▶ _Your goal_
Starting at the line that contains "A: The calculated energy gap is 1.58 eV.", repeat each line exactly until the records end, keeping both the first and the last.

(Saved data entries)
- Opening Delimiter -
| Crystal | Space group | System | Theory | Remark | Result | experimental value |
|---|---|---|---|---|---|---|
| SrSc2SnO6 | R32 | - | DFT (PBEsol) | - | formation energy -2.80 eV per atom | - |
| BaSr2Zr3O9 | P4/mmm | - | r2SCAN meta-GGA | - | density 5.578 g/cm³; mean distance to the nearest neighbour 2.249 Å; lattice constant a 4.169 Å; lattice constant c 12.51 Å; mean distance from the Zr site to its 6 nearest neighbours 2.085 Å | - |
| Ag2ZnGeS4 | I-4 | +1.5% biaxial strain in the (001) plane | DFT-LDA | - | strain normal to the (001) plane -2.265 % | - |
| AgAlOSe | Pmm2 | at 1 GPa | PBE+D3(BJ) | - | volume 22.8 Å³ per atom | - |
| Cd2Zn3SeTe4 | Imm2 | - | PET-MAD-S 1.6 (machine-learned potential) | - | volume 29.8 Å³ per atom | - |
| Sr2HfPbO6 | P4/m | - | MACE-MPA-0+D3(BJ) (machine-learned potential) | - | formation energy -2.78 eV per atom | - |
| Ni4AgCuSn2 | P4/mmm | -1% uniaxial strain along [100] | DFT (PBEsol) | - | density of states within about 0.2 eV of the Fermi level 0.578 states/eV per atom; energy relative to the unstrained cell 0.149 meV/atom; uniaxial stress, positive in tension -0.544 GPa | - |
| w-boron nitride | - | +1.5% (0001) biaxial strain | GW (G0W0@PBE) | - | calculated smallest direct gap 9.921 eV | BN (hexagonal (layered), P63/mmc): smallest direct gap 6.42 eV (film, 300 K, photocurrent excitation spectroscopy) |
| FeNi4W3O16 | C2 | - | PBE+U | - | volume 10.9 Å³ per atom | - |
| Sn3S5Se | P3m1 | -2.25% equibiaxial strain in (0001), other strain components zero | HSE06@PBE | - | calculated band gap 1.25 eV | - |
| cubic lead titanate | - | - | r2SCAN meta-GGA | doubtful: it includes the strain energy of another functional's geometry | energy relative to the R3m structure 17.69 meV/atom | - |
| MgLi2 | Fd-3m | -1% (001) biaxial strain | SevenNet-0 (machine-learned potential) | - | energy relative to the unstrained cell 0.460 meV/atom; mean in-plane stress, positive in tension -0.375 GPa | - |
| ScSbSeTe2 | Cm | - | PET-OMat-S (machine-learned potential) | - | formation energy -0.72 eV per atom | - |
| In5P2As3 | Imm2 | - | PET-MAD-S 1.6 (machine-learned potential) | - | elastic Debye temperature 247.6 K | - |
| CdFeTe2 | P-4m2 | +3% (001) biaxial strain | DFT (PBE) | - | largest spin moment on one atom 3.051 μB; energy relative to the unstrained cell 6.575 meV/atom; mean in-plane stress, positive in tension 1.174 GPa | - |
| MnCo4Ni3 | P-4m2 | - | PET-OMat-S (machine-learned potential) | - | shear modulus (Hill average) 88.47 GPa; Young's modulus (Hill average) 226.0 GPa; elastic constant C11 239.2 GPa; elastic constant C12 128.8 GPa; elastic constant C13 139.1 GPa; elastic constant C33 230.1 GPa | - |
| CdSnSe2 | P-6m2 | P = 1.5 GPa | rVV10 | - | density of states within about 0.2 eV of the Fermi level 0.393 states/eV per atom | - |
| TiPtS4 | P2/m | - | LAK | doubtful: it includes the strain energy of another functional's geometry | formation energy -0.91 eV per atom | - |
| O3-NaScO2 | R-3m | +1.2% axial strain in the [0001] direction | PET-MAD-S 1.6+D3(BJ) (machine-learned potential) | - | volume 11.5 Å³ per atom | unstrained NaScO2 (R-3m): volume 11.77 Å³/atom (diffraction) |
| HfTiMo2Si8 | Pm | - | r2SCAN meta-GGA | - | lattice constant a 7.078 Å; lattice constant b 3.529 Å; lattice constant c 7.283 Å; density 6.039 g/cm³; mean distance to the nearest neighbour 2.490 Å; β of the conventional cell 103.6 ° | - |
| Sr3SSe2 | P-6m2 | - | PET-OMat-S+D3(BJ) (machine-learned potential) | - | bulk modulus 45 GPa | - |
| tetragonal TaRu | - | -2% (001) biaxial strain | DFT-LDA | - | volume 15.0 Å³ per atom | unstrained TaRu (P4/mmm): volume 15.37 Å³/atom (diffraction) |
| SnSiGe2 | Pmm2 | P = 1 GPa | GFN1-xTB (tight binding) | - | volume 25.2 Å³ per atom | - |
| Au2PdSn | P-6m2 | - | DFT (PBE) | doubtful | mean Fermi velocity 7.261 10⁵ m/s | - |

Calculated properties

Q: What does DFT-HSE06 give for vacancy-ordered double perovskite rubidium hexachlorostannate?
A: The calculated minimum direct band gap is 3.913 eV.
As measured, it has an optical gap of 4.42 eV (powder, diffuse reflectance).

Task: estimate the DFT-r2SCAN result for triclinic Zn2AgI5 [P1, triclinic] (under 3 GPa pressure).
Answer: minimum optical phonon frequency ω_min at the Γ point (imaginary modes negative) 26.36 cm⁻¹, mean clamped-ion dielectric constant 5.093 and long-wavelength index of refraction (isotropic average) 2.257

Q: What does DFT-r2SCAN give for Cd3MgSe4 [I-42m]?
A: The calculated energy gap is 1.58 eV.

Q: What does rVV10 give for trigonal Li2TeBr6 [P-31m, trigonal]?
A: The hole effective mass (harmonic mean over directions) is 1.638 mₑ, the GH is 9.00 GPa, the VRH Young's modulus is 23.08 GPa, the elastic stiffness coefficient c11 is 40.66 GPa, the elastic stiffness coefficient c12 is 12.37 GPa and the elastic stiffness coefficient c13 is 8.19 GPa.

Task: estimate the DFT (LDA) result for cubic PdRb2H6 [Fm-3m, cubic] (remark: without LO-TO splitting).
Answer: highest-frequency Γ mode without LO–TO splitting 1961 cm⁻¹

Q: What does DFT (LDA) give for cubic PtNi3Ti4Ge4 [P-43m, cubic]?
A: The enthalpy of formation is -0.79 eV atom⁻¹.

Q: What does TM give for Y2Ga [I4/mcm] (remark: doubtful: it includes the strain energy of another functional's geometry)?
A: The enthalpy of formation is -0.45 eV atom⁻¹.

Task: estimate the DFT-HSE06 result for Ta3Pd [Pm-3n].
Answer: average DOS within approximately ±0.2 eV of the Fermi level 0.717 states/eV per atom, GH 100.2 GPa, VRH Young's modulus 261.3 GPa, elastic stiffness coefficient c11 435.4 GPa, elastic stiffness coefficient c12 115.6 GPa and elastic stiffness coefficient c44 72.58 GPa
- Closing Delimiter -
▶ _Output for this exercise_
A: The calculated energy gap is 1.58 eV.

Q: What does rVV10 give for trigonal Li2TeBr6 [P-31m, trigonal]?
A: The hole effective mass (harmonic mean over directions) is 1.638 mₑ, the GH is 9.00 GPa, the VRH Young's modulus is 23.08 GPa, the elastic stiffness coefficient c11 is 40.66 GPa, the elastic stiffness coefficient c12 is 12.37 GPa and the elastic stiffness coefficient c13 is 8.19 GPa.

Task: estimate the DFT (LDA) result for cubic PdRb2H6 [Fm-3m, cubic] (remark: without LO-TO splitting).
Answer: highest-frequency Γ mode without LO–TO splitting 1961 cm⁻¹

Q: What does DFT (LDA) give for cubic PtNi3Ti4Ge4 [P-43m, cubic]?
A: The enthalpy of formation is -0.79 eV atom⁻¹.

Q: What does TM give for Y2Ga [I4/mcm] (remark: doubtful: it includes the strain energy of another functional's geometry)?
A: The enthalpy of formation is -0.45 eV atom⁻¹.

Task: estimate the DFT-HSE06 result for Ta3Pd [Pm-3n].
Answer: average DOS within approximately ±0.2 eV of the Fermi level 0.717 states/eV per atom, GH 100.2 GPa, VRH Young's modulus 261.3 GPa, elastic stiffness coefficient c11 435.4 GPa, elastic stiffness coefficient c12 115.6 GPa and elastic stiffness coefficient c44 72.58 GPa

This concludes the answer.